_What to work on_
Begin at the line containing "Computed values" in the data below and go on through the line containing "PBEsol on r²SCAN+rVV10", repeating each line exactly; include both ends and no other line.

_Input records_
Formula, Symmetry, Theory, Remark, K/μ, Speed of longitudinal sound waves [km/s], Shear wave velocity [km/s], vm [km/s], Debye temp. [K], Amorphous limit of the lattice thermal conductivity [W m⁻¹ K⁻¹]
olivine-type Mn2GeSe4, -, r²SCAN, -, 2.08, 4.07, 2.20, 2.46, 255, 0.58
NaLi3N4H8, I-4, r²SCAN, -, 2.28, 5.36, 2.82, 3.15, 452, 1.4
AlMo2Si, P4mm, r²SCAN, "metallic, and in good metals electrons carry most of the heat", 1.52, 7.40, 4.38, 4.86, 593, 1.5
PdIr2Ta, P4/mmm, r²SCAN, "metallic, and in good metals electrons carry most of the heat", 1.94, 5.26, 2.91, 3.24, 392, 1.0
Mg3SrSi3, Cmcm, r²SCAN, "metallic, and in good metals electrons carry most of the heat", 1.25, 6.69, 4.16, 4.58, 487, 1.1
AlZn, P4/nmm, r²SCAN, "metallic, and in good metals electrons carry most of the heat", 2.13, 5.41, 2.90, 3.24, 390, 1.0
FeZrSi2, Cmce, r²SCAN, "metallic, and in good metals electrons carry most of the heat", 1.34, 6.90, 4.22, 4.66, 571, 1.4
β-chromium(III) phosphate, -, r²SCAN+U, -, 1.50, 8.00, 4.75, 5.26, 720, 2.1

LiNbO3-type TiMgO3 by MACE-MPA-0 (machine-learned potential) (remark: without LO-TO splitting) -> highest-frequency Γ mode without LO–TO splitting 787 1/cm; vs measured: TiMgO3 (R-3): highest zone-centre phonon 714 cm⁻¹ (powder, 293 K, Raman spectroscopy)
La3Al intermetallic (I4/mmm) by HSE06 -> computed bandgap energy 0.00 eV; vs measured: La3Al (P63/mmc): band gap 0 eV (a metal, no gap)
B4N2PAs (P3m1), +0.75% [11-20]/[0001] shear strain by PET-MAD-S 1.6 (machine-learned potential) -> lowest optical phonon frequency at Γ (imaginary shown as negative) 138.8 1/cm
CaPbSO6 (P312) by LDA -> stiffness matrix element C13 55.84 GPa, stiffness matrix element C33 130.1 GPa, stiffness matrix element C44 43.77 GPa, Poisson's ratio (Voigt–Reuss–Hill average) 0.310, longitudinal sound velocity v_l (polycrystalline) 5.640 km s⁻¹, polycrystalline shear wave velocity 2.959 km s⁻¹
InAlSb2 (indium aluminum antimonide) (R3m), biaxial ε_∥ = -1.5%, (0001) plane by HSE06 -> computed bandgap energy 1.13 eV
Au2AgZn intermetallic (P4/mmm), at a pressure of 4 GPa by r2SCAN+SOC -> volume per atom 15.9 A^3/atom
Fe3Al (Fm-3m) by r2SCAN -> lowest optical phonon frequency at Γ (imaginary shown as negative) 179.5 1/cm
Li2BaTiO4 (lithium barium titanium oxide) (I-42m), ε_[001] = +0.75%, uniaxial by PBEsol -> ε(0) 11.4
rhombohedral NiF3 (R-3c) by r2SCAN -> volume per atom 10.6 A^3/atom
MgVI4 (magnesium vanadium iodide) (R-3m), ε_[11-20] = +1.2%, uniaxial by SCAN+rVV10 -> net magnetic moment μ 0.50 μ_B/atom
Zn3Te2Se (Immm) by LDA -> density of states within about 0.2 eV of the Fermi energy 0.396 states/eV per atom
wurtzite BeO, biaxial ε_∥ = -1.5%, (11-20) plane by PBEsol -> computed minimum direct band gap 7.802 eV; vs measured: unstrained BeO (P63mc): band gap 10.6 eV
TiAg intermetallic (P4/mmm) by rev-vdW-DF2 -> density of states within about 0.2 eV of the Fermi energy 1.279 states/eV per atom, average band velocity magnitude at E_F 3.582 10⁵ m/s
Bi2AsS (R-3m) by PET-MAD-S 1.6 (machine-learned potential) (remark: doubtful: it relaxed to a cell whose proportions differ from the given one's by over 8%) -> stiffness matrix element C44 34.20 GPa, Poisson's ratio (Voigt–Reuss–Hill average) 0.346, longitudinal sound velocity v_l (polycrystalline) 3.356 km s⁻¹, polycrystalline shear wave velocity 1.629 km s⁻¹, θ_D^el 183.1 K
BaHgBiH (barium mercury bismuth hydride) (P4/nmm) by LDA -> lowest optical phonon frequency at Γ (imaginary shown as negative) 25.24 1/cm
Au2KCs3AsP (Pm) by r2SCAN (remark: doubtful) -> ε(0) 13.2
PbCdCu2S2Te2 (Fmm2), at a pressure of 2 GPa by LDA -> lowest optical phonon frequency at Γ (imaginary shown as negative) 41.67 1/cm
Au2SrBaSi4P6 (Pm) by PBEsol -> conduction-band effective mass 0.44 m₀
Cs2SrZn2S4 (C2/m) by r2SCAN -> computed bandgap energy 2.86 eV
CoCuPd8 intermetallic (Cmmm) by r2SCAN -> lattice constant a 3.915 Å, lattice constant b 18.67 Å, cell length c 3.917 Å, calculated density 11.30 g/cm3, average nearest-neighbor distance ⟨d_NN⟩ 2.663 Å, minimum first-shell distance around Pd 2.593 Å
SnSr4Si2GeO12 (P1) by PBEsol+D3(BJ) -> computed bandgap energy 2.84 eV
CdCu2SiS2Se2 (Fmm2) by r2SCAN -> m_h* (harmonic average over directions) 0.458 m₀
L12 Pd3Cr by r2SCAN+rVV10 (remark: not the ground state) -> net magnetic moment μ 0.78 μ_B/atom
Sc4CB (P2/m) by PBEsol -> volume per atom 18.5 A^3/atom
In2Ag2SeSTe2 (P1) by PBEsol -> volume per atom 29.0 A^3/atom
ScHfZnCd (P4mm) by PBEsol -> ρ(300 K) 48.1 μΩ-cm
RhCu2 (I4/mmm) by r2SCAN+rVV10 -> density of states within about 0.2 eV of the Fermi energy 1.025 states/eV per atom, average band velocity magnitude at E_F 3.286 10⁵ m/s
GaIn5As3PSb2 (P1) by HSE06 -> computed bandgap energy 0.32 eV
HfRhSi2 (hafnium rhodium silicide) (Pmn21) by AM05 -> volume per atom 14.7 A^3/atom
LuPd2Ga2 intermetallic (I4/mmm), with the lattice vectors of LuPd2Si2 by HSE06 -> computed bandgap energy 0.00 eV
Al4S4IClBr2 (P1) by HSE06+D3 -> volume per atom 28.7 A^3/atom
Sr2Rh3Zn (R-3m) by PET-MAD-S 1.6 (machine-learned potential) -> E_f -0.38 eV atom⁻¹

DFT results

compound & symmetry & functional & lowest optical phonon frequency at Γ (imaginary shown as negative) [cm⁻¹] \\
\hline
LuCoAl2 & Cmcm & GGA-PBEsol & 94.17 \\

First-principles data

## Cs<sub>2</sub>MnS<sub>2</sub> (cesium manganese sulfide) (Ibam)
a test of r2SCAN+rVV10's magnetic order (no splitting calculated) results
HSE06 mean altermagnetic band splitting: 0.000 eV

First-principles data

r²SCAN+SOC run on NbMo3 [P4/mmm, no. 123] finished: mean density of states in a window of roughly ±0.4 eV centred on EF = 0.503 states/eV per atom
Computed values

PBEsol on r²SCAN+rVV10 geometries run on free-standing (011) slab of polar orthorhombic (Pca21) HfO₂ with 8 cation layers, polar axis: c, biaxial strain: -3%, adsorbates: none (remark: not checked against measurements; includes the effect of the field from its faces' net charge; it may have no barrier to the lower form; only metastable) finished: surface excess energy per unit area, averaged over both sides and referenced to the equally strained crystal = 2.093 J/m², energy relative to the unstrained bulk monoclinic (P21/c) phase = 706.7 meV per cation
r²SCAN+rVV10 run on free-standing (001) slab of polar orthorhombic (Pca21) ZrO₂ with 6 cation layers, polar direction c, O → 2 F exchanges at a density of 1 per 27 Å² per surface, face signs follow the as-cut polarization (remark: not checked against measurements; the film left that phase as it relaxed, and what it became depends on the search) finished: surface excess energy per unit area, averaged over the top and bottom surfaces and referenced to the crystal and free HF and H₂O at 0 K = -0.017 J/m², E_rel w.r.t. bulk monoclinic P21/c, HF(g) and H₂O(g) at 0 K = 30.0 meV per cation, vacuum-level shift on going from the negatively to the positively polarised face = 0.00 eV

_Answer below_
Computed values

PBEsol on r²SCAN+rVV10 geometries run on free-standing (011) slab of polar orthorhombic (Pca21) HfO₂ with 8 cation layers, polar axis: c, biaxial strain: -3%, adsorbates: none (remark: not checked against measurements; includes the effect of the field from its faces' net charge; it may have no barrier to the lower form; only metastable) finished: surface excess energy per unit area, averaged over both sides and referenced to the equally strained crystal = 2.093 J/m², energy relative to the unstrained bulk monoclinic (P21/c) phase = 706.7 meV per cation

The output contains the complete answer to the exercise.